According to local legend, in the 1920s a Cajun imprisoned in Port Arthur, Texas, pined for his lost love, his beautiful “Jolie Blond,” and wrote a waltz from those feelings of longing. Over the years the song became for many the Cajun anthem based on a sort of modern-day Evangeline. On the internet there are more credible versions of the history of this song, but for Rodrigue’s Jolie Blonde, a subject he returned to many times over forty years, what matters is the romantic myth of this convict who wrote a waltz for the woman he loved, a faceless Cajun beauty waiting for an image.
Rodrigue’s Jolie Blonde paintings, like his Evangelines, could fill a museum exhibition. He photographed dozens of models and painted hundreds of versions.

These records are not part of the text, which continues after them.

Estimates, from a fitted model

For each compound: ML-estimated room-temperature thermal conductivity [W/(m K)]; ML-estimated shear modulus [GPa]; ML-estimated highest optical mode frequency [cm⁻¹]
Cs2SnI0.24Cl5.76 is 0.67, 5.5, 316
Ge0.9386Si0.0494Al0.014Na0.007S2 is 3.0, 14.5, 503
Eu(HS)3 is 2.1, 14.6, 1873
EuH5C2S2O3 is 1.6, 12.0, 2862
AlAg3Se2S is 0.26, 14.0, 415
V4Cu3O13 is 2.9, 31.3, 985
GeSe0.42S0.58 is 1.4, 21.5, 302
Ca2RuSe4 is 1.2, 19.8, 282
Zn0.8Mg0.2Se is 4.4, 25.0, 307
Ba3Ta2Pd9 is 12, 33.8, 229
In3HgBr11 is 0.50, 6.2, 241
LiSnSb is 6.6, 18.0, 259
BaP2Sn is 2.7, 23.4, 342
MgSiSb2 is 10, 21.9, 356
ZnCr5Te8 is 1.7, 24.2, 252
Cu3NbS3.23Te0.77 is 2.6, 26.4, 425
YMnCu0.1Sb0.9 is 2.1, 40.3, 230
CaLuFeCuO5 is 4.3, 68, 673
Sr3In2As4 is 1.5, 26.7, 220
Re3Se4F [P-1] is 1.4, 20.3, 422
Tb0.9Ho0.1CuAs2 is 16, 39.9, 225
Mn3Ge2Te6 is 1.6, 14.5, 270
Ca1.008Mg0.984Fe0.005Cu0.0004Mn0.0026C2O6 is 5.7, 47.1, 1474
Ta2Be17 is 51, 149, 829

ML-r²SCAN predicts that Pr₂SiO₄Po [No. 57] (at 300 K) has a cutoff frequency for 90% of the phonon heat transport of 202 cm⁻¹.

ML-r2SCAN+rVV10 gives potassium cadmium telluride (K₂CdTe₂) [No. 72] (at 300 K) a cutoff frequency for 90% of the phonon heat transport of 67.5 cm⁻¹.

ML-r²SCAN predicts that calcium iron gold oxide (Ca₃Fe₇AuO₁₃) [No. 148] (at 300 K) has a cutoff frequency for 90% of the phonon heat transport of 232 cm⁻¹.

ML-r²SCAN gives barium platinum zirconium oxide (Ba₄PtZr₂O₁₀) [No. 15] (at 300 K) a cutoff frequency for 90% of the phonon heat transport of 270 cm⁻¹.

ML-r²SCAN gives NGeOP [No. 29] (at 300 K) a cutoff frequency for 90% of the phonon heat transport of 185 cm⁻¹.

ML-r2SCAN+rVV10 gives lithium thulium selenide (LiTmSe₂) [No. 166] (at 300 K) a cutoff frequency for 90% of the phonon heat transport of 123 cm⁻¹.

ML-r2SCAN+rVV10 gives francium potassium arsenide (FrK₂As) [No. 225] (at 300 K) a cutoff frequency for 90% of the phonon heat transport of 117 cm⁻¹.

ML-r²SCAN gives Mg₃Ni₃P₂O₁₃ [No. 1] (at 300 K) a cutoff frequency for 90% of the phonon heat transport of 151 cm⁻¹.

ML-r²SCAN gives cadmium manganese sulfide (Cd₂MnS₃) [No. 9] (at 300 K) a cutoff frequency for 90% of the phonon heat transport of 71.3 cm⁻¹.

ML-r2SCAN+U predicts that bismuth nickel manganese oxide (Bi₂NiMnO₆) [No. 148] (at 300 K) has a cutoff frequency for 90% of the phonon heat transport of 245 cm⁻¹.

ML-r²SCAN gives calcium cobalt vanadium nitride (Ca₆CoVN₆) [No. 146] (at 300 K) a cutoff frequency for 90% of the phonon heat transport of 162 cm⁻¹.

ML-r²SCAN predicts that rubidium titanium oxide (Rb₂Ti₄O₉) [No. 12] (at 300 K) has a cutoff frequency for 90% of the phonon heat transport of 386 cm⁻¹.

ML-r2SCAN+U gives MgMn8O15 [Cmcm] (at 300 K) a cutoff frequency for 90% of the phonon heat transport of 214 cm⁻¹.

ML-r2SCAN+rVV10 predicts that P-phase Cu₂MoS₄ (at 300 K) has a cutoff frequency for 90% of the phonon heat transport of 120 cm⁻¹.

ML-r²SCAN gives NiZn₂TeO₆ [No. 15] (at 300 K) a cutoff frequency for 90% of the phonon heat transport of 121 cm⁻¹.

ML-r2SCAN+rVV10 gives Li₂HgSiTe₄ [No. 121] (at 300 K) a cutoff frequency for 90% of the phonon heat transport of 72.2 cm⁻¹.

ML-r2SCAN+U predicts that nickel cobalt fluoride (NiCo₂F₆) [No. 136] (at 300 K) has a cutoff frequency for 90% of the phonon heat transport of 204 cm⁻¹.

ML-r²SCAN predicts that Mg₂Ge₂Bi₂Ir₂O₁₅ [No. 150] (at 300 K) has a cutoff frequency for 90% of the phonon heat transport of 158 cm⁻¹.

ML-r2SCAN+rVV10 predicts that indium bismuth sulfide (InBiS₃) [No. 62] (at 300 K) has a cutoff frequency for 90% of the phonon heat transport of 109 cm⁻¹.

ML-r²SCAN predicts that calcium scandium indium oxide (Ca₂ScInO₅) [No. 36] (at 300 K) has a cutoff frequency for 90% of the phonon heat transport of 274 cm⁻¹.

ML-r2SCAN+rVV10 predicts that Sr₂MgSbAs [No. 36] (at 300 K) has a cutoff frequency for 90% of the phonon heat transport of 103 cm⁻¹.

ML-r2SCAN+U gives Mg₃B₇O₁₃Cl [No. 161] (at 300 K) a cutoff frequency for 90% of the phonon heat transport of 247 cm⁻¹.

ML-r²SCAN predicts that kesterite Ag₂ZnSiSe₄ (at 300 K) has a cutoff frequency for 90% of the phonon heat transport of 111 cm⁻¹.

ML-r²SCAN gives Ba₃SrMg₂W₂O₁₂ [No. 1] (at 300 K) a cutoff frequency for 90% of the phonon heat transport of 347 cm⁻¹.

ML-r²SCAN predicts that lithium barium niobium oxide (Li₆Ba₃Nb₂O₁₁) [No. 51] (at 300 K) has a cutoff frequency for 90% of the phonon heat transport of 207 cm⁻¹.

ML-r²SCAN gives tantalum ruthenium indium antimonide (Ta₂Ru₂InSb) [No. 122] (at 300 K) a cutoff frequency for 90% of the phonon heat transport of 139 cm⁻¹.

ML-r2SCAN+U gives zinc nickel oxide (ZnNi₄O₈) [No. 166] (at 300 K) a cutoff frequency for 90% of the phonon heat transport of 286 cm⁻¹.

ML-r2SCAN+rVV10 predicts that cesium thallium selenide (CsTl₃Se₂) [No. 12] (at 300 K) has a cutoff frequency for 90% of the phonon heat transport of 58.9 cm⁻¹.

ML-r²SCAN predicts that strontium manganese antimonide (SrMn₂Sb₂) [No. 164] (at 300 K) has a cutoff frequency for 90% of the phonon heat transport of 92 cm⁻¹.

ML-r²SCAN gives PbAs₂S₄ [No. 66] (at 300 K) a cutoff frequency for 90% of the phonon heat transport of 160 cm⁻¹.

ML-r2SCAN+rVV10 gives Mn₃SiSe₅ [No. 21] (at 300 K) a cutoff frequency for 90% of the phonon heat transport of 84 cm⁻¹.

ML-r²SCAN predicts that strontium calcium tin oxide (SrCaSnO₄) [No. 146] (at 300 K) has a cutoff frequency for 90% of the phonon heat transport of 168 cm⁻¹.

Estimates, from a fitted model

For each compound: ML-estimated thermal conductivity λ [W m⁻¹ K⁻¹]; ML-estimated rigidity modulus [gigapascals]
AgFe₂S₈Sb₅Se₂ is 0.88 17.4
Sc₀.₁₃Al₀.₈₇N is 8.5 105
Zn0.15Cd0.85Te is 2.34 15.2
Rb₂AgPSe₄ is 0.467 8.1
Pr3F2S2AsO4 is 1.65 41.1
SrO3 is 1.72 32.5
MgGeAs₂ is 8.4 27.4
Sr2SiTe2S2 is 0.86 17.9
Mg₂FeS₄ is 2.27 27.5
Ho₃Fe₅O₁₂ is 5.4 74
CuSn₃P₄ is 8.0 34.6
K2EuCdSb2 is 1.05 15.0
FeSbS₂ is 2.37 32.3
Tm₉Zn₄Bi₉ is 1.42 32.5
MnPTe₃ (No. 12) is 3.31 14.8
SrTe3 is 2.01 18.1
Ba₃Zn₇Ge₇ is 14.8 37.6
Sn₃NiSe₆ is 1.17 19.0
Sr1.4Ba0.6CoO2Cu2S2 is 1.57 38.0
LiY0.98Sc0.02F4 is 5.4 34.9
Li₃S₈ is 2.35 11.7
KLaTe₃Cd is 0.80 11.5
NaY₀.₈₂Lu₀.₁₈F₄ (No. 88) is 3.94 31.9
TbMgPd is 14.5 21.5
TmSbRu is 11.7 53
AuP₂ (No. 14) is 2.72 41.8
VCr₃S₈ is 5.2 36.0
CaLa2MnO6 is 2.35 67
Hf₃Pt₃Sb₄ is 2.43 57
Tb₃Cr₀.₉₇In₀.₀₃Se₆ is 0.96 35.0
Cd₀.₆Be₀.₄Te is 2.21 20.0
Yb₁.₅Er₀.₅Si₂O₇ is 3.92 67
| crystal | symmetry | method | predicted band gap [eV] |
|---|---|---|---|
| Cs2La8Ge2As2S5 | I4/mmm | ML-HSE06 | 0.00 |
| Ga20O48TiY11 | F222 | ML-HSE06 | 2.16 |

Estimates from a network trained on simulations for real and hypothetical materials:

| crystal | symmetry | method | Drude plasma energy (maximum over directions) [eV] |
|---|---|---|---|
| Cu2CrF6 | Pnnm | ML-r2SCAN+U+rVV10 | 0.59 |
| PbCu₂VSeS₃ | P1 | ML-r²SCAN | 1.36 |
| Sr3Ga4Si4 | C2/m | ML-r²SCAN | 4.00 |
| SAlAu4Sb2 | R-3m | ML-r²SCAN | 5.87 |
| AsNbWCu | P4mm | ML-r²SCAN | 4.58 |
| Co₂Pt₇ | P3̄1m | ML-r²SCAN | 6.54 |
| Zr₃Ti₂Ga₃Fe₅Co | Cmmm | ML-r²SCAN | 2.86 |
| Ca2MgPd2 | C2/c | ML-r²SCAN | 4.38 |
| Ti₄PBS₂ | Pca2₁ | ML-r²SCAN | 2.73 |
| MgCu₂Ni₂Rh | R3̄m | ML-r²SCAN | 4.63 |
| Au₄In₂Sn | R3̄m | ML-r²SCAN | 7.36 |
| Sm2Cr3Cu9P7 | P-6 | ML-r²SCAN | 1.91 |
| ErScIrAuC | P1 | ML-r²SCAN | 3.40 |
| RuAgGa₂ | P4/mmm | ML-r²SCAN | 6.29 |
| CuAuSn₂ | P3̄m1 | ML-r²SCAN | 7.93 |
| Ba₈IrCo₃ | C222 | ML-r²SCAN | 1.44 |
| Hf₅Pb₂H₄ | I4/mmm | ML-r²SCAN | 3.75 |
| TaCu₂Pt | I4/mmm | ML-r²SCAN | 4.36 |
| Ca₂LaCu₆Ag | P4/mmm | ML-r²SCAN | 4.53 |
| NiAuSe4 | Pmm2 | ML-r2SCAN+rVV10 | 2.97 |
| Pd₂ZnNi | P4/mmm | ML-r²SCAN | 5.33 |
| Ni₄CuAl₃ | P3̄m1 | ML-r²SCAN | 5.93 |
| Y4HfNi5 | P4/mmm | ML-r²SCAN | 5.38 |
| Sc₃Pt₇Ir₂ | R3̄m | ML-r²SCAN | 3.40 |
| LaScRh₂ | P4/mmm | ML-r²SCAN | 4.87 |
| PtZn4Ge | P4/mmm | ML-r²SCAN | 7.12 |
| Ca₇Zr₄TlSi₁₄Ni₁₄ | Cccm | ML-r²SCAN | 3.54 |
| Ag₂Ga₃O₈ | C2/m | ML-r²SCAN | 1.41 |
| Pd6PtAg5 | Immm | ML-r²SCAN | 4.68 |
| Sc₃Fe₂PdGa₃ | P6̄2m | ML-r²SCAN | 3.51 |
| LaCo₂Ga₉ | I4₁/amd | ML-r²SCAN | 2.63 |
| V₂TiSe₄S₂ | P3m1 | ML-r2SCAN+rVV10 | 0.84 |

ML estimates for materials that may not exist

crystal; symmetry; case; theory; median τph (heat carriers) [ps]
tetragonal Ca₂ZnN₂; I4/mmm; absolute temperature 300 K; ML-DFT (r2SCAN); 8.4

In the painting She Brought Me Spring, Rodrigue suggests that he himself is the Blue Dog, presented a new life by Jolie Blonde, modeled here by his wife Wendy just after they married in 1997.
Rodrigue began the painting in acrylic but grew frustrated with the fast-drying paint. “A woman’s face must be soft,” he explained. “A build-up of acrylic paint is too harsh.”
As a result, he began work on a new canvas, this time with oil, a medium he reluctantly gave up several years before following a warning from his doctor. After a week or more of work, however, he grew dizzy and, fearing the health risks, abandoned the painting.
In the early 2000s, Rodrigue discovered water-based oil paints. He used these for a series of nude figurative paintings called Bodies. At the same time, he returned to the painting She Brought Me Spring and finished this contemporary Jolie Blonde work.